We can turn back to Yugoslavia to find the roots of Putin’s loathing toward Clinton and her ideology. It was during NATO’s 1999 air campaign over Kosovo that then-President Bill Clinton helped to inaugurate the current era of militant humanitarianism; that is, humanitarian intervention at the point of a gun. In bombing Kosovo, Clinton intended to halt violence at the hands of Serb nationalists led by Yugoslavian President Slobodan Milosevic. But by undertaking military action in Russia’s traditional sphere of influence, Clinton infuriated the Russian leadership.
The Kosovo intervention realigned Putin’s priorities. In the winter of 2000, after Putin had become president, Russia adopted a new national security concept that silenced previous calls for partnership with the West. Instead, Russia would “deal with America’s unilateralism” by “consolidating its position as one of the great powers and influential centers in the world.” Celeste Wallander, a Harvard scholar who would become one of President Barack Obama’s advisers on Russia, wrote after the new policy’s adoption that Russia’s tougher posture “is clearly related to assessments after Kosovo.” Since then, Putin has consistently opposed U.S. humanitarian wars, seeing in them not high ideals but unwarranted aggression.
One reason that Putin found his priorities so upended by America’s involvement in Yugoslavia was that it contradicted the basic logic of a post-Cold War order on which Russia was forced to depend. With the collapse of the Soviet Union, Russia was much diminished and relied on Western forbearance to maintain internal stability and its regional power position. Yet by claiming a right to intervene abroad for humanitarian reasons, the United States was asserting that sovereign governments had to answer to it for their domestic activities, effectively lording its newfound hegemony over Russia and everyone else. If roles were reversed, American leaders would never agree to such conditions. The intervention also caught Russia by surprise, humiliating European-leaning liberals there and emboldening hard-liners. Just weeks after the Kosovo bombing, Putin was announced as Boris Yeltsin’s successor and, to the delight of hawks smarting at Western provocations, immediately began flexing military muscle in Chechnya.

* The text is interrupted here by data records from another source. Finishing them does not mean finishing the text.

Approximate values from a learned model.

With ML-r2SCAN+U+rVV10, we obtain for BiLaO3 (P4mm) a mean atomic volume of 17.5 Å³ per atom.
With ML-DFT-r2SCAN, we obtain for Zn2ZrGa (Pmma) a total magnetic moment per atom of 0.000 μB per atom.
Calculations on F on O's site in InGeO3 (P-31m) with ML-DD-RSH-CAM (remark: further charges may be stable) yield a (+/0) CTL below the CBM of 0.37 eV.
With ML-r2SCAN+rVV10, we obtain for (NO2)GaF4 (R-3) an atomization energy per atom of 3.82 eV/atom.
With ML-r2SCAN+rVV10, we obtain for K2TeCl6 (P21/c) a C11 of 21 GPa.
With ML-DFT-r2SCAN, we obtain for AgCd4P3 (silver cadmium phosphide) (R-3m) an electron effective mass along [001] of 0.187 m₀.
With ML-DFT-HSE06, we obtain for Rb2LiLaAt6 (Fm-3m) a predicted band gap with SOC of 2.82 eV.
With ML-DFT-r2SCAN, we obtain for V2Mn21C6 (P1) a spin polarization of the current of -3 %.
Calculations on Nd5Se2S3F5 (P4/nmm) with ML-DFT-r2SCAN yield a C13 of 66 GPa.
With ML-DFT-r2SCAN, we obtain for the Ag-Bi-Pd-Pt compound Ag5Bi6PdPt2 (P2/m) an interband imaginary permittivity ε″ at 5 eV of 5.61.
Calculations on the Sc-Ag-Au-Zn compound ScAgAuZn (I-43m) with ML-DFT-r2SCAN yield a R(633 nm) of 64.7 %.
With ML-DFT-r2SCAN, we obtain for Ca2Ru5Cu12 (R-3m) a μ_0M of 0.086 T.
Calculations on the Ca-Mg-Fe-Tc compound Ca6Mg7Fe8Tc (P3m1) with ML-DFT-r2SCAN yield a Θ_D of 323 K.
With ML-r2SCAN+rVV10 shifted to the HSE06 gap, we obtain for Rb3NaNp2I9Cl3 (Pna2_1) a predicted absorption onset relative to the band gap of 0.097 eV.
Calculations on Mg5ZrIn2AgPd (F-43m) with ML-DFT-r2SCAN yield a reflectivity at the dip of 58.5 %.
With ML-DFT-r2SCAN, we obtain for ZrTi3Se6 (zirconium titanium selenide) (Pm) a R(633 nm) of 33.3 %.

Militant humanitarian interventions in Iraq and Libya — which Hillary Clinton and other policymakers backed for a combination of reasons, humanitarian ones prominent among them — also proved destabilizing and were themselves disasters from the standpoints of human welfare. Each further degraded the norms of the world order that Russia thought existed after the Iron Curtain came down.
Of course, Putin does not oppose militant humanitarianism for idealistic reasons. He, too, claims to be a militant humanitarian. In justifying Russian policies toward Syria and Ukraine, Putin and his supporters have explicitly relied on arguments the Clinton administration used in Kosovo. If NATO can stumble into Yugoslavia’s civil war, why can’t Russia do the same in Syria? Indeed, Russia is Syria’s ally, sworn by treaty to protect its government. And if Saddam Hussein’s genocide against Kurds was a reason to violently unseat him from power, then why shouldn’t Russia protect persecuted ethnic Russians, as it has claimed to do in Georgia and Ukraine? If there is a principled difference between the Clinton and Putin approaches to militant humanitarianism, it is that the latter is essentially conservative, seeking to preserve the status quo or restore the status quo ante, and the former is transformative, attempting to build new states along lines preferred by U.S. politicians and strategists.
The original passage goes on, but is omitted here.